> _The problem_: Give the data again exactly as it is written.

> _Available data_:
"""

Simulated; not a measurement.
{"formula": "CaMg3Ga4", "space_group": "P4/mmm", "property": "plasma frequency and Fermi velocity", "method": {"name": "r²SCAN", "program": "The DFT code and BoltzTraP2 26.3.1", "known_error": "In our tests on 28 metals, its plasma frequencies missed the measured ones by 13% in the median and were mostly too high, most of all in the magnets Fe and FeSn, at 1.7 and 2.6 times the measured."}, "notes": ["BoltzTraP2 interpolated the bands from 14896 irreducible k-points. The sums over the Fermi surface are at 300 K, without spin–orbit coupling. The plasma frequency is Drude's, unscreened. All electrons are taken to have one mean free path λ, which isn't calculated. Correlations that make electrons heavier are left out."], "values": {"plasma_frequency_eV": 6.51, "rms_fermi_velocity_1e5_m_per_s": 10.4, "resistivity_times_mean_free_path_1e-16_ohm_m2": 12.8, "lowest_plasma_frequency_eV": 6.16, "highest_plasma_frequency_eV": 6.67, "resistivity_times_mean_free_path_along_best_axis_1e-16_ohm_m2": 12.8, "resistivity_times_mean_free_path_along_worst_axis_1e-16_ohm_m2": 13.0}, "structure": {"cell": {"a": 4.777, "c": 6.967}, "sites": [["Ca", "1a", 0, 0, 0], ["Mg", "1b", 0, 0, 0.5], ["Mg", "1c", 0.5, 0.5, 0], ["Mg", "1d", 0.5, 0.5, 0.5], ["Ga", "4i", 0, 0.5, 0.2735]], "relaxed_in": "r²SCAN", "starting_structure": "a calculated one from the Alexandria database"}, "ground_state": {"method": "r²SCAN", "program": "dft", "energy_above_hull_meV_per_atom": 102, "magnetic_order": "none"}, "notes_on_the_results": {"notes": ["The plasma frequency is 6.67 eV in the ab plane and 6.16 along c, with a root mean square of 6.51. On their own k-mesh, these sums have 0.30 states per eV and atom at the Fermi level.", "The resistivity times λ is 12.8 × 10⁻¹⁶ Ω m² in the ab plane and 13.0 along c, with a harmonic mean of 12.8."]}, "run_times": {"this_property": ["r²SCAN single point with band energies, 2 runs (8 atoms, 256 k-points): 12 s (bands at 135 k-points) and 15 s (bands at 60 k-points) on 4 vCPUs (AMD EPYC).", "r²SCAN single point with band energies, 17 runs (8 atoms, 256 k-points): from 6 s (bands at 320 k-points) to 39 s (bands at 2,744 k-points) on 16 vCPUs (AMD EPYC), summing to 5.7 min.", "BoltzTraP2, band interpolation and Boltzmann transport, 5 runs (8 atoms, 6 bands): from 11 s (60 irreducible k-points) to 39 s (2,100 irreducible k-points) on 4 vCPUs (Intel Xeon), summing to 94 s.", "BoltzTraP2, band interpolation and Boltzmann transport, 2 runs (8 atoms, 6 bands): 3.0 min (5,488 irreducible k-points) and 34 min (14,896 irreducible k-points) on 32 vCPUs (AMD EPYC).", "Together these used 21 vCPU-hours."]}}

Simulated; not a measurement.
{"formula": "Y2PdAu3Ga4", "space_group": "P-4m2", "property": "plasma frequency and Fermi velocity", "method": {"name": "r²SCAN", "program": "The DFT code and BoltzTraP2 26.3.1", "known_error": "In our tests on 28 metals, its plasma frequencies missed the measured ones by 13% in the median and were mostly too high, most of all in the magnets Fe and FeSn, at 1.7 and 2.6 times the measured."}, "notes": ["BoltzTraP2 interpolated the bands from 693 irreducible k-points. The sums over the Fermi surface are at 300 K, without spin–orbit coupling. The plasma frequency is Drude's, unscreened. All electrons are taken to have one mean free path λ, which isn't calculated. Correlations that make electrons heavier are left out."], "structure": {"cell": {"a": 4.232, "c": 10.736}, "sites": [["Y", "2g", 0, 0.5, 0.2464], ["Pd", "1a", 0, 0, 0], ["Au", "1b", 0.5, 0.5, 0], ["Au", "2g", 0, 0.5, 0.6395], ["Ga", "1c", 0.5, 0.5, 0.5], ["Ga", "1d", 0, 0, 0.5], ["Ga", "2g", 0, 0.5, 0.8702]], "relaxed_in": "r²SCAN", "starting_structure": "a calculated one from the Alexandria database"}, "values": {"plasma_frequency_eV": 5.21, "rms_fermi_velocity_1e5_m_per_s": 6.65, "resistivity_times_mean_free_path_1e-16_ohm_m2": 12.4, "lowest_plasma_frequency_eV": 4.48, "highest_plasma_frequency_eV": 5.54, "resistivity_times_mean_free_path_along_best_axis_1e-16_ohm_m2": 10.8, "resistivity_times_mean_free_path_along_worst_axis_1e-16_ohm_m2": 17.8}, "ground_state": {"method": "r²SCAN", "program": "dft", "energy_above_hull_meV_per_atom": 23, "magnetic_order": "none"}, "notes_on_the_results": {"notes": ["The plasma frequency is 5.54 eV in the ab plane and 4.48 along c, with a root mean square of 5.21. On their own k-mesh, these sums have 0.45 states per eV and atom at the Fermi level.", "The resistivity times λ is 10.8 × 10⁻¹⁶ Ω m² in the ab plane and 17.8 along c, with a harmonic mean of 12.4."]}, "run_times": {"this_property": ["r²SCAN single point with band energies (10 atoms, 256 k-points, bands at 50 k-points): 24 s on 4 vCPUs (AMD EPYC).", "r²SCAN single point with band energies, 6 runs (10 atoms, 256 k-points): from 13 s (bands at 115 k-points) to 31 s (bands at 693 k-points) on 16 vCPUs (AMD EPYC), summing to 2.5 min.", "BoltzTraP2, band interpolation and Boltzmann transport, 4 runs (10 atoms, 7 bands): from 7 s (115 irreducible k-points) to 13 s (693 irreducible k-points) on 4 vCPUs (AMD EPYC), summing to 40 s.", "Together these used 44 vCPU-minutes."]}}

"""

> _Task answer_:
Simulated; not a measurement.
{"formula": "CaMg3Ga4", "space_group": "P4/mmm", "property": "plasma frequency and Fermi velocity", "method": {"name": "r²SCAN", "program": "The DFT code and BoltzTraP2 26.3.1", "known_error": "In our tests on 28 metals, its plasma frequencies missed the measured ones by 13% in the median and were mostly too high, most of all in the magnets Fe and FeSn, at 1.7 and 2.6 times the measured."}, "notes": ["BoltzTraP2 interpolated the bands from 14896 irreducible k-points. The sums over the Fermi surface are at 300 K, without spin–orbit coupling. The plasma frequency is Drude's, unscreened. All electrons are taken to have one mean free path λ, which isn't calculated. Correlations that make electrons heavier are left out."], "values": {"plasma_frequency_eV": 6.51, "rms_fermi_velocity_1e5_m_per_s": 10.4, "resistivity_times_mean_free_path_1e-16_ohm_m2": 12.8, "lowest_plasma_frequency_eV": 6.16, "highest_plasma_frequency_eV": 6.67, "resistivity_times_mean_free_path_along_best_axis_1e-16_ohm_m2": 12.8, "resistivity_times_mean_free_path_along_worst_axis_1e-16_ohm_m2": 13.0}, "structure": {"cell": {"a": 4.777, "c": 6.967}, "sites": [["Ca", "1a", 0, 0, 0], ["Mg", "1b", 0, 0, 0.5], ["Mg", "1c", 0.5, 0.5, 0], ["Mg", "1d", 0.5, 0.5, 0.5], ["Ga", "4i", 0, 0.5, 0.2735]], "relaxed_in": "r²SCAN", "starting_structure": "a calculated one from the Alexandria database"}, "ground_state": {"method": "r²SCAN", "program": "dft", "energy_above_hull_meV_per_atom": 102, "magnetic_order": "none"}, "notes_on_the_results": {"notes": ["The plasma frequency is 6.67 eV in the ab plane and 6.16 along c, with a root mean square of 6.51. On their own k-mesh, these sums have 0.30 states per eV and atom at the Fermi level.", "The resistivity times λ is 12.8 × 10⁻¹⁶ Ω m² in the ab plane and 13.0 along c, with a harmonic mean of 12.8."]}, "run_times": {"this_property": ["r²SCAN single point with band energies, 2 runs (8 atoms, 256 k-points): 12 s (bands at 135 k-points) and 15 s (bands at 60 k-points) on 4 vCPUs (AMD EPYC).", "r²SCAN single point with band energies, 17 runs (8 atoms, 256 k-points): from 6 s (bands at 320 k-points) to 39 s (bands at 2,744 k-points) on 16 vCPUs (AMD EPYC), summing to 5.7 min.", "BoltzTraP2, band interpolation and Boltzmann transport, 5 runs (8 atoms, 6 bands): from 11 s (60 irreducible k-points) to 39 s (2,100 irreducible k-points) on 4 vCPUs (Intel Xeon), summing to 94 s.", "BoltzTraP2, band interpolation and Boltzmann transport, 2 runs (8 atoms, 6 bands): 3.0 min (5,488 irreducible k-points) and 34 min (14,896 irreducible k-points) on 32 vCPUs (AMD EPYC).", "Together these used 21 vCPU-hours."]}}

Simulated; not a measurement.
{"formula": "Y2PdAu3Ga4", "space_group": "P-4m2", "property": "plasma frequency and Fermi velocity", "method": {"name": "r²SCAN", "program": "The DFT code and BoltzTraP2 26.3.1", "known_error": "In our tests on 28 metals, its plasma frequencies missed the measured ones by 13% in the median and were mostly too high, most of all in the magnets Fe and FeSn, at 1.7 and 2.6 times the measured."}, "notes": ["BoltzTraP2 interpolated the bands from 693 irreducible k-points. The sums over the Fermi surface are at 300 K, without spin–orbit coupling. The plasma frequency is Drude's, unscreened. All electrons are taken to have one mean free path λ, which isn't calculated. Correlations that make electrons heavier are left out."], "structure": {"cell": {"a": 4.232, "c": 10.736}, "sites": [["Y", "2g", 0, 0.5, 0.2464], ["Pd", "1a", 0, 0, 0], ["Au", "1b", 0.5, 0.5, 0], ["Au", "2g", 0, 0.5, 0.6395], ["Ga", "1c", 0.5, 0.5, 0.5], ["Ga", "1d", 0, 0, 0.5], ["Ga", "2g", 0, 0.5, 0.8702]], "relaxed_in": "r²SCAN", "starting_structure": "a calculated one from the Alexandria database"}, "values": {"plasma_frequency_eV": 5.21, "rms_fermi_velocity_1e5_m_per_s": 6.65, "resistivity_times_mean_free_path_1e-16_ohm_m2": 12.4, "lowest_plasma_frequency_eV": 4.48, "highest_plasma_frequency_eV": 5.54, "resistivity_times_mean_free_path_along_best_axis_1e-16_ohm_m2": 10.8, "resistivity_times_mean_free_path_along_worst_axis_1e-16_ohm_m2": 17.8}, "ground_state": {"method": "r²SCAN", "program": "dft", "energy_above_hull_meV_per_atom": 23, "magnetic_order": "none"}, "notes_on_the_results": {"notes": ["The plasma frequency is 5.54 eV in the ab plane and 4.48 along c, with a root mean square of 5.21. On their own k-mesh, these sums have 0.45 states per eV and atom at the Fermi level.", "The resistivity times λ is 10.8 × 10⁻¹⁶ Ω m² in the ab plane and 17.8 along c, with a harmonic mean of 12.4."]}, "run_times": {"this_property": ["r²SCAN single point with band energies (10 atoms, 256 k-points, bands at 50 k-points): 24 s on 4 vCPUs (AMD EPYC).", "r²SCAN single point with band energies, 6 runs (10 atoms, 256 k-points): from 13 s (bands at 115 k-points) to 31 s (bands at 693 k-points) on 16 vCPUs (AMD EPYC), summing to 2.5 min.", "BoltzTraP2, band interpolation and Boltzmann transport, 4 runs (10 atoms, 7 bands): from 7 s (115 irreducible k-points) to 13 s (693 irreducible k-points) on 4 vCPUs (AMD EPYC), summing to 40 s.", "Together these used 44 vCPU-minutes."]}}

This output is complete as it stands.